Plans were shaping up rather nicely until I received a message from a relative of my Chinese husband up in Inner Mongolia. She proudly announced that her and her fiancée had decided to get married on Christmas eve, with the wedding celebration to continue on Christmas Day.
I broke out in cold sweat. While I have finally come the long way of accepting the fact that most my Chinese New Years’ are to be spent in miserable -20 degrees in the contestably glamorous capital of Inner Mongolia, the idea of now also having to give up my big holiday of the year to the raucous, Baijiu and cigarette antics of the extended family frankly filled me with horror. The more the exact nature of the wedding became clearer, the less enthused I was about the weekend. The trip involved trekking deep into the countryside and staying overnight in a tiny village with some serious-level Baijiu drinkers. Not just a lot of time spent on the road for a single weekend, as Monday was back to work, but the destination screamed neither luxury nor relaxation.

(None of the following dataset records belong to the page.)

Computed values

| formula | space group | case | theory | remark | result |
|---|---|---|---|---|---|
| tetragonal ordered PbZr0.25Ti0.75O3 | I4mm | p-type carriers | HSE06+SOC | - | Seebeck coefficient α for a doping density of 1e+18/cm³ at 900 K 633 μV K⁻¹; Seebeck coefficient α for a doping density of 1e+19/cm³ at 900 K 435 μV K⁻¹; Seebeck coefficient α for a doping density of 1e+20/cm³ at 900 K 242 μV K⁻¹; Seebeck coefficient α for a doping density of 1e+21/cm³ at 900 K 88 μV K⁻¹ |
| Cu2ZnSiSe2S2 | Fmm2 | electrons | r2SCAN+SOC | - | Seebeck coefficient α for a doping density of 1e+18/cm³ at 900 K -463 μV K⁻¹; Seebeck coefficient α for a doping density of 1e+19/cm³ at 900 K -276 μV K⁻¹; Seebeck coefficient α for a doping density of 1e+20/cm³ at 900 K -153 μV K⁻¹ |
| triclinic Li3VO4·8H2O | P1 | conduction electrons | HSE06+SOC | The electrons are so heavy that they may hop rather than move in bands, which the calculation assumes | Seebeck coefficient α for a doping density of 1e+18/cm³ at 900 K -828 μV K⁻¹; Seebeck coefficient α for a doping density of 1e+19/cm³ at 900 K -630 μV K⁻¹; Seebeck coefficient α for a doping density of 1e+20/cm³ at 900 K -431 μV K⁻¹; Seebeck coefficient α for a doping density of 1e+21/cm³ at 900 K -227 μV K⁻¹ |
| monoclinic Ti9SnO20 | C2/m | p-type carriers | r2SCAN+SOC | - | Seebeck coefficient α for a doping density of 1e+18/cm³ at 900 K 710 μV K⁻¹; Seebeck coefficient α for a doping density of 1e+19/cm³ at 900 K 512 μV K⁻¹; Seebeck coefficient α for a doping density of 1e+20/cm³ at 900 K 315 μV K⁻¹; Seebeck coefficient α for a doping density of 1e+21/cm³ at 900 K 128 μV K⁻¹ |
| cubic Ag3PS4 (silver thiophosphate) | P-43n | p-type carriers | HSE06+SOC | - | Seebeck coefficient α for a doping density of 1e+18/cm³ at 900 K 753 μV K⁻¹; Seebeck coefficient α for a doping density of 1e+19/cm³ at 900 K 554 μV K⁻¹; Seebeck coefficient α for a doping density of 1e+20/cm³ at 900 K 357 μV K⁻¹; Seebeck coefficient α for a doping density of 1e+21/cm³ at 900 K 165 μV K⁻¹ |
| orthorhombic PtP2O6 | Pmna | p-type carriers | HSE06+SOC | The holes are so heavy that they may hop rather than move in bands, which the calculation assumes | Seebeck coefficient α for a doping density of 1e+18/cm³ at 900 K 828 μV K⁻¹; Seebeck coefficient α for a doping density of 1e+19/cm³ at 900 K 630 μV K⁻¹; Seebeck coefficient α for a doping density of 1e+20/cm³ at 900 K 431 μV K⁻¹; Seebeck coefficient α for a doping density of 1e+21/cm³ at 900 K 231 μV K⁻¹ |
| LiBaSb | P63/mmc | holes | r2SCAN+SOC | The undoped crystal's own electrons and holes change the coefficient by 10 μV/K or more up to 10¹⁸ per cm³ at 900 K, and the second set's often at heavier doping and lower temperature too. Those values hang on the gap, and on giving electrons and holes the same relaxation time. r2SCAN usually makes a gap too narrow. HSE06 gives these bands a gap of 1.04 eV | Seebeck coefficient α for a doping density of 1e+18/cm³ at 900 K 436 μV K⁻¹; Seebeck coefficient α for a doping density of 1e+19/cm³ at 900 K 363 μV K⁻¹; Seebeck coefficient α for a doping density of 1e+20/cm³ at 900 K 182 μV K⁻¹; Seebeck coefficient α for a doping density of 1e+21/cm³ at 900 K 63 μV K⁻¹ |
| Ca4TiN4 | P-1 | electrons | HSE06+SOC | - | Seebeck coefficient α for a doping density of 1e+18/cm³ at 900 K -562 μV K⁻¹; Seebeck coefficient α for a doping density of 1e+19/cm³ at 900 K -365 μV K⁻¹; Seebeck coefficient α for a doping density of 1e+20/cm³ at 900 K -181 μV K⁻¹; Seebeck coefficient α for a doping density of 1e+21/cm³ at 900 K -67 μV K⁻¹ |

Computed values

Within HSE06, BaAg2ZrBr8 (barium silver zirconium bromide) in P-1 is found to have a calculated band gap of 2.7 eV.

La2Pd6BSb in R-3m was studied in r2SCAN, where its calculated band gap equals 0.0 eV.

Within r2SCAN, ScMn2Al5 in I4/mmm is found to have a calculated band gap of 0.0 eV.

Within HSE06, K6InTe4Cl in P63mc is found to have a calculated band gap of 2.9 eV.

Mn4Au2CN in P-3m1 was studied in r2SCAN, where its calculated band gap equals 0.0 eV.

Na4Se3S in P3m1 was studied in HSE06, where its calculated band gap equals 1.6 eV.

Within HSE06, BaSrCa2Sb2O in I4mm is found to have a calculated band gap of 1.2 eV.

Within GW (G0W0 from r2SCAN), rock-salt PbTe is found to have a calculated band gap of 1.2 eV. As measured, it has a band gap of 0.31 eV (rock salt, 300 K).

the Ca-In-Ga-Sn compound CaIn2GaSn in Cmcm was studied in r2SCAN, where its calculated band gap equals 0.0 eV.

Within r2SCAN, the La-Mg-Cu compound LaMgCu2 in Pmmn is found to have a calculated band gap of 0.0 eV.

Zn3(BO3)2 in C2/c was studied in HSE06, where its calculated band gap equals 4.8 eV.

Mg4ZnO4(OH)2 in P-3m1 was studied in HSE06, where its calculated band gap equals 5.2 eV.

KLa2TaO6 (potassium lanthanum tantalum oxide) in C2/m was studied in HSE06, where its calculated band gap equals 5.3 eV.

Within HSE06, EuYbI4 in P2/m is found to have a calculated band gap of 2.8 eV.

Within HSE06, Ba2La2NiTe2O12 in R-3 is found to have a calculated band gap of 4.6 eV.

Within HSE06, PdAu3In in Cmcm is found to have a calculated band gap of 0.0 eV.

Within HSE06, YScS2 (yttrium scandium sulfide) in R3m is found to have a calculated band gap of 0.0 eV.

Within HSE06, CaZr2F11 in Ibam is found to have a calculated band gap of 0.0 eV.

Within HSE06, 1T-HfTe2 in P-3m1 is found to have a calculated band gap of 0.0 eV.

Within HSE06, MnTiO3 (manganese titanium oxide) in Cmcm is found to have a calculated band gap of 3.1 eV.

Within r2SCAN, the Mg-Pd-Ag-Au compound Mg4PdAg2Au in R-3m is found to have a calculated band gap of 0.0 eV.

Within HSE06, NaSrFeF6 (sodium strontium iron fluoride) in P212121 is found to have a calculated band gap of 5.3 eV.

BaPbCd2F8 (barium lead cadmium fluoride) in I-4m2 was studied in HSE06, where its calculated band gap equals 5.3 eV.

Within r2SCAN, Sc3Pd2In3 in P-62m is found to have a calculated band gap of 0.0 eV.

Simulation summary

Task: estimate the HSE06 result for orthorhombic Fe2CrO5 in #63.
Answer: calculated electronic band gap 2.12 eV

r²SCAN gives ScAgCuIn in F-43m (+2% biaxial strain in the (001) plane, other dimensions held) a N(E) within ~0.2 eV of E_F of 0.373 states/eV per atom, a ⟨v_F⟩ of 6.192 10⁵ m/s, an energy relative to the unstrained structure of 9.061 meV per atom and a mean biaxial stress (tension positive) of 3.838 GPa.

First-principles data

We ran rev-vdW-DF2 on the dissociation step *CHNH$_2$ → *NH$_2$ + *CH on the (10$\bar{1}$5) facet of Ru (remark: not checked against measurements) and found that its reaction energy (each species adsorbed separately) is -1.20 eV.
Simulation summary

bare AlN (10-10) substrate, F atom (in F3Si; bonded to Si, and to Al of the surface) of reacted SiF4 (split into F3Si (on Al and N) and F (on Al)), coverage 1.08 × 10¹⁴ cm⁻²; r²SCAN ΔSCF on r²SCAN+rVV10 geometries (remark: its lab check passed, but had no case like this; other products may be lower); fluorine 1s ionisation energy referred to the adsorbate-free surface's vacuum level after calibration against a single measured line 692.97 eV
Zn substituting for one Co atom at a depth of 0.1 Å in Co/Si-terminated CoSi(100); rev-vdW-DF2 (remark: this method missed its lab check on pure metals; the clean slab may be magnetic); E_sub (Zn from Zn(s), Co to FM Co(s)) 0.47 eV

DFT results

Formula, Space group, System, Method, Remark, Result
Pt2Pd2SeSTe2, "P3m1, No. 156", on the lattice of Pd2Ni2SeSTe2, DFT (PBEsol), -, DOS within ~0.2 eV of EF 0.491 states/eV per atom
Cu2LaSi2, "I4/mmm, No. 139", -, revPBE, -, DOS within ~0.2 eV of EF 0.287 states/eV per atom
Au, I4/mmm, -, DFT (PBE), -, DOS within ~0.2 eV of EF 0.290 states/eV per atom; average vF 13.63 10⁵ m/s; elastic stiffness coefficient c11 124.5 GPa; elastic stiffness coefficient c12 129.9 GPa; elastic stiffness coefficient c13 129.1 GPa; elastic stiffness coefficient c33 191.9 GPa
WNbSe2Te2, "P-6m2, No. 187", -, rev-vdW-DF2, -, DOS within ~0.2 eV of EF 0.589 states/eV per atom
Ti, Im-3m, -, DFT (PBEsol), -, DOS within ~0.2 eV of EF 2.167 states/eV per atom; average vF 3.102 10⁵ m/s; total energy relative to the hexagonal close-packed (A3) phase 104.2 meV/atom
Ru2LaKO6, "P4/mmm, No. 123", -, DFT (PBE), -, DOS within ~0.2 eV of EF 0.683 states/eV per atom; spin polarization near the Fermi level 11.48 %
GaAlMn6C2, "Fm-3m, No. 225", -1.6% uniaxial strain along [111], DFT (PBE), doubtful, DOS within ~0.2 eV of EF 0.710 states/eV per atom
AlRu2Ta, "P4/mmm, No. 123", -, vdW-DF-C09, -, DOS within ~0.2 eV of EF 0.230 states/eV per atom; average vF 4.695 10⁵ m/s
La2Ag4SnGa, R-3m, -, DFT (PBE), -, DOS within ~0.2 eV of EF 0.288 states/eV per atom
Cu2SeTe, "P-6m2, No. 187", +0.8% uniaxial strain along [0001], DFT-LDA, -, DOS within ~0.2 eV of EF 0.543 states/eV per atom; average vF 6.828 10⁵ m/s
W2GeSi3, "Cm, No. 8", +2% uniaxial strain along [001], r²SCAN+rVV10, -, DOS within ~0.2 eV of EF 0.092 states/eV per atom
NiCoSi4, "P4/mmm, No. 123", +2% biaxial strain in the (001) plane, DFT-LDA, -, DOS within ~0.2 eV of EF 0.178 states/eV per atom
Ga2NP, "R3m, No. 160", on the lattice of Al2NP, DFT (PBE), -, DOS within ~0.2 eV of EF 0.076 states/eV per atom
YPb2PS6, Fm-3m, -, r2SCAN meta-GGA, -, DOS within ~0.2 eV of EF 0.245 states/eV per atom
Nb2TaN3, "Immm, No. 71", -, DFT (PBE), -, DOS within ~0.2 eV of EF 0.464 states/eV per atom
VNbO4, Cmmm, +1% biaxial strain in the (010) plane, DFT (PBEsol), -, "DOS within ~0.2 eV of EF 0.576 states/eV per atom; spin polarization near the Fermi level 83.79 %; largest local magnetic moment (spin contribution) 1.521 μ_B; strain energy Es 3.502 meV/atom; average in-plane normal stress (+ tensile, − compressive) 5.323 GPa"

First-principles data

| crystal | space group | system | method | result |
|---|---|---|---|---|
| Sc8Mg4Hf4As15Te | P4mm | point defect H_{i} | r2SCAN | binding energy of a single interstitial H atom -0.95 eV; excess volume of the cell with one added H atom over the pristine cell 3.8 Å³; change in total cell magnetisation on addition of one hydrogen atom 0.00 Bohr magnetons |
| D03 Ta3W (210) surface | - | - | r2SCAN | E_surf 3.03 J/m² |
| YGeNbO6 | P21/c | - | r2SCAN | ρ_calc 5.58 g/cm³; formation energy with respect to competing phases 60 meV/atom; cohesive energy 6.35 eV per atom |
| NiIr2Sn3 | Cmmm | - | r2SCAN | calculated E_g 0.00 eV |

Computed values

Task: estimate the DFT (r2SCAN) result for the Sr-C pair (Sr$_{\mathrm{Hf}}$–C$_{\mathrm{O}}$) in m-hafnium dioxide (charge state +2, 3-fold coordinated O site, C1 symmetry).
Answer: average distance between the defect C atom and 2 neighboring O atoms 1.324 Å and total magnetic moment (spin contribution) 0 Bohr magnetons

NiAl (space group Pmmn) by r2SCAN → density of states within about 0.2 eV of the Fermi level 0.470 states/eV per atom, mean Fermi velocity 5.243 10⁵ m/s, Drude plasma energy (mean over directions) 5.688 eV, resistivity times mean free path, ρλ (mean over directions) 9.151 10⁻¹⁶ Ω m²
WC-type MoN, strained +1.2% in shear between [11-20] and [0001] by HSE06 → density of states within about 0.2 eV of the Fermi level 0.440 states/eV per atom, mean Fermi velocity 7.705 10⁵ m/s, energy relative to the unstrained cell 0.645 meV/atom, shear stress 1.835 GPa
CoGe (space group Pnma) by PBEsol → density of states within about 0.2 eV of the Fermi level 0.812 states/eV per atom
Mg4RhCu3 (space group P4/mmm) by PBEsol → density of states within about 0.2 eV of the Fermi level 0.427 states/eV per atom
Ta2W3 (space group R-3m) by HSE06 → density of states within about 0.2 eV of the Fermi level 0.488 states/eV per atom
L12 TiIr3 (space group Pm-3m), P = 5 GPa by OFR2 → density of states within about 0.2 eV of the Fermi level 0.667 states/eV per atom, mean Fermi velocity 4.861 10⁵ m/s
TiZn6Rh (space group Fm-3m) by PBEsol+SOC (remark: doubtful) → density of states within about 0.2 eV of the Fermi level 0.698 states/eV per atom
NbVAu2 (space group P4/mmm), -0.75% equibiaxial strain in (110) by HSE03 → density of states within about 0.2 eV of the Fermi level 0.696 states/eV per atom, mean Fermi velocity 4.218 10⁵ m/s, energy relative to the unstrained cell -0.323 meV/atom, mean in-plane stress, positive in tension -1.017 GPa
Ti2Si (space group Immm), lattice fixed to that of Ti2Ga by LDA → density of states within about 0.2 eV of the Fermi level 0.806 states/eV per atom, mean Fermi velocity 3.096 10⁵ m/s
LaCoP (space group I41md), +1.6% biaxial strain in the (001) plane, other dimensions held by r2SCAN+SOC → density of states within about 0.2 eV of the Fermi level 1.038 states/eV per atom, energy relative to the unstrained cell 7.654 meV/atom, mean in-plane stress, positive in tension 3.869 GPa
SiGe4C (space group P3m1), at 6 GPa by LDA → density of states within about 0.2 eV of the Fermi level 0.097 states/eV per atom
ZrPdGa (space group P-6m2) by r2SCAN (remark: doubtful) → density of states within about 0.2 eV of the Fermi level 0.650 states/eV per atom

DFT results

HSE gives Mn3Ag2 (space group I4/mmm) a lowest optical phonon frequency at Γ (imaginary shown as negative) of 73.65 cm^-1.
PET-OMat-S (machine-learned potential) predicts that CuAlCo2 (space group P4mm) has a lowest optical phonon frequency at Γ (imaginary shown as negative) of 167.3 cm^-1.
GGA-PBEsol gives CuAu-ordered GaP0.5As0.5 a lowest optical phonon frequency at Γ (imaginary shown as negative) of 85.31 cm^-1.
PET-OMat-S (machine-learned potential) predicts that CoPd3GeSi3 (space group Pm) has a lowest optical phonon frequency at Γ (imaginary shown as negative) of 98.27 cm^-1.
r²SCAN gives HfBe2 (space group P6/mmm) (+0.75% uniaxial strain along [11-20]) a lowest optical phonon frequency at Γ (imaginary shown as negative) of 374.5 cm^-1.
PET-OMAD-S (machine-learned potential) predicts that HfMoNb (space group P4/nmm) has a lowest optical phonon frequency at Γ (imaginary shown as negative) of 51.53 cm^-1.
GGA-PBEsol gives Cr2ScB6 (space group P6/mmm) a lowest optical phonon frequency at Γ (imaginary shown as negative) of 163.3 cm^-1.
MACE-MPA-0 (machine-learned potential) gives Pd2BaO4 (space group P21/m) a lowest optical phonon frequency at Γ (imaginary shown as negative) of 49.10 cm^-1.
Simulation summary

formula & system & functional & remark & segregation energy E_seg referenced to the lowest-energy site in bulk NiAl (negative = favorable) [eV] \\
\hline
CsCl-type NiAl Σ75 (3 -4 0)/(2 -11 10) asymmetric grain boundary (52.2°) decorated with O interstitials & ML-potential energy ranking 45 of 141 (1 = lowest energy), solute loading 0.81 atoms per nm² & DFT-PBEsol & not checked against measurements & -0.86 \\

* MoO2I adsorbed on Mo(110) with an C precoverage of 8.9 nm⁻², A = 1.12 nm²: rev-vdW-DF2 (remark: the surface itself rearranges; the layer rearranges into a higher form than its reference, and a lower one may exist; the layer has a lower arrangement that the search missed; may include a further rebuilding of the surface) shortest bond from adsorbate Mo to surface Mo 2.52 Å, shortest bond from adsorbate I to surface Mo 2.82 Å, shortest bond from adsorbate O to surface Mo 1.87 Å, Mo-I bond length within the adsorbate 2.97 Å, longest Mo-O bond length within the adsorbate 2.03 Å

First-principles data

glassy ITZO (Sn:Zn:In = 63:26:11) by r²SCAN+rVV10 (remark: a learned potential made the glass) → site-averaged In Born charge 3.33 e, site-averaged O Born charge -2.08 e, site-averaged Sn Born charge 4.06 e, site-averaged Zn Born charge 2.22 e
glassy SiN0.176 (2.255 g/cc) by r²SCAN+rVV10 (remark: a learned potential made the glass; this method failed its lab check; its conductivities tend to be low) → AF thermal conductivity at 100 K 0.437 W/(m·K), AF thermal conductivity at 150 K 0.583 W/(m·K), AF thermal conductivity at 200 K 0.665 W/(m·K), AF thermal conductivity at 250 K 0.714 W/(m·K), AF thermal conductivity at 400 K 0.777 W/(m·K), AF thermal conductivity at 500 K 0.794 W/(m·K)
glassy Al2MgO4, chlorine-for-oxygen substitution (ClO), averaged over sites by HSE06 (remark: this method failed its lab check; a learned potential made the glass; the carrier often lies away from the defect) → transition level ε(+/0) measured from the VBM 5.02 eV, transition level ε(+/0) measured down from the CBM 0.16 eV, transition level ε(0/−) measured from the VBM 4.29 eV, transition level ε(0/−) measured down from the CBM 0.88 eV, transition level ε(+/−) measured from the VBM 4.65 eV, transition level ε(+/−) measured down from the CBM 0.52 eV
glassy Te-Se-Ge (11 at.% Se and 6 at.% Ge, balance Te) by r²SCAN+rVV10 (remark: a learned potential made the glass; this method failed its lab check; its conductivities tend to be low) → AF thermal conductivity at 300 K 0.140 W/(m·K), heat diffusivity at 300 K 0.123 mm²/s
amorphous Ge19Te43S38 by r²SCAN+rVV10 (remark: a learned potential made the glass; the alloy has partly unmixed; this method failed its lab check; its conductivities tend to be low) → AF thermal conductivity at 300 K 0.146 W/(m·K), heat diffusivity at 300 K 0.119 mm²/s
glassy SnO2, missing oxygen atom (VO), averaged over sites by HSE06 (remark: this method failed its lab check; a learned potential made the glass; only 1 of 6 sites gave a value) → effective Hubbard U in charge state +1 -0.44 eV
glassy Hf-Mg-O (cation ratio Hf:Mg = 81:19) by r²SCAN+rVV10 (remark: a learned potential made the glass) → ρ 8.656 g/cm^3, E-modulus 142.688 GPa, average cation coordination number 6.098, bond length averaged over all bonds 2.092 angstrom, energy of formation ΔEf -3.610 eV/atom
glassy Se-Ge (43 at.% Ge, balance Se) by r²SCAN with HSE06's shift (remark: a learned potential made the glass) → n at 1550 nm 3.022
glassy In-Si-W-Ga-O (cation ratio In:Si:W:Ga = 52:27:16:5) by r²SCAN with HSE06's shift (remark: a learned potential made the glass) → theoretical optical band gap Eg from the Tauc plot 3.877 eV, n at 633 nm 1.881
glassy Zn-Ga-Sn-O (cation ratio Zn:Ga:Sn = 46:32:22) by r²SCAN+rVV10 (remark: a learned potential made the glass) → ρ 5.802 g/cm^3, E-modulus 107.479 GPa, average cation coordination number 4.728, bond length averaged over all bonds 1.984 angstrom, energy of formation ΔEf -1.762 eV/atom
glassy Hf-Al-Sr-O (cation ratio Hf:Al:Sr = 54:23:23) by r²SCAN+rVV10 (remark: a learned potential made the glass) → harmonic lattice specific heat CV at 100 K 0.144 kJ/(kg K), harmonic lattice specific heat CV at 150 K 0.211 kJ/(kg K), harmonic lattice specific heat CV at 200 K 0.264 kJ/(kg K), harmonic lattice specific heat CV at 250 K 0.304 kJ/(kg K), harmonic lattice specific heat CV at 300 K 0.334 kJ/(kg K), harmonic lattice specific heat CV at 400 K 0.373 kJ/(kg K)
amorphous Co70B25W5 by r2SCAN (remark: a learned potential made the glass) → harmonic lattice specific heat CV at 100 K 0.200 kJ/(kg K), harmonic lattice specific heat CV at 150 K 0.285 kJ/(kg K), harmonic lattice specific heat CV at 200 K 0.339 kJ/(kg K), harmonic lattice specific heat CV at 250 K 0.374 kJ/(kg K), harmonic lattice specific heat CV at 300 K 0.397 kJ/(kg K), harmonic lattice specific heat CV at 400 K 0.425 kJ/(kg K)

This was when we received a notice from work that due to some exceptional circumstances, everyone was expected to remain in Beijing for Christmas; no-one was allowed to go on holiday. There it was, my way out. But while this meant I could spend a Christmassy holiday snug in Beijing with my alcohol of choice and minus smoking, it would also mean minus husband. He was naturally expected to attend the wedding in question and it would even more naturally never have occurred to him to suggest otherwise. So here I was, faced with two choices, both of which would force me to give up a part of what makes Christmas Christmas – the celebration or spending the holidays with my immediate family i.e. husband. It was the biggest showdown yet; Christmas vs. Wedding.
For the better part of three weeks I was paralysed into inaction. Admittedly, this is the nice thing about living in China, that people are that flexible that me constantly saying I was not sure whether or not I had to work was accepted without much comment. In all honesty, I could have probably snuck off to Hohhot that weekend and it would have been fine. A fact which my husband did suspect.
But in the end, I made the choice of a Beijing Christmas with my adopted Beijing family. The work excuse provided an easy way out without causing offense and it was certainly the better option compared to me being a grumpy shi*head all weekend because I felt robbed of the one holiday a year that represents my native culture.
I had a happy holiday while my husband was forced to get off his face drunk by the tough women of the Inner Mongolian countryside. It wasn’t the perfect holiday, for sure, and maybe I was a bit selfish and petty. But maybe I just needed some space for my culture, that definitely tends to play second fiddle to living in China every so often.
How about you, have you faced any similar choice in your life, and what did you do?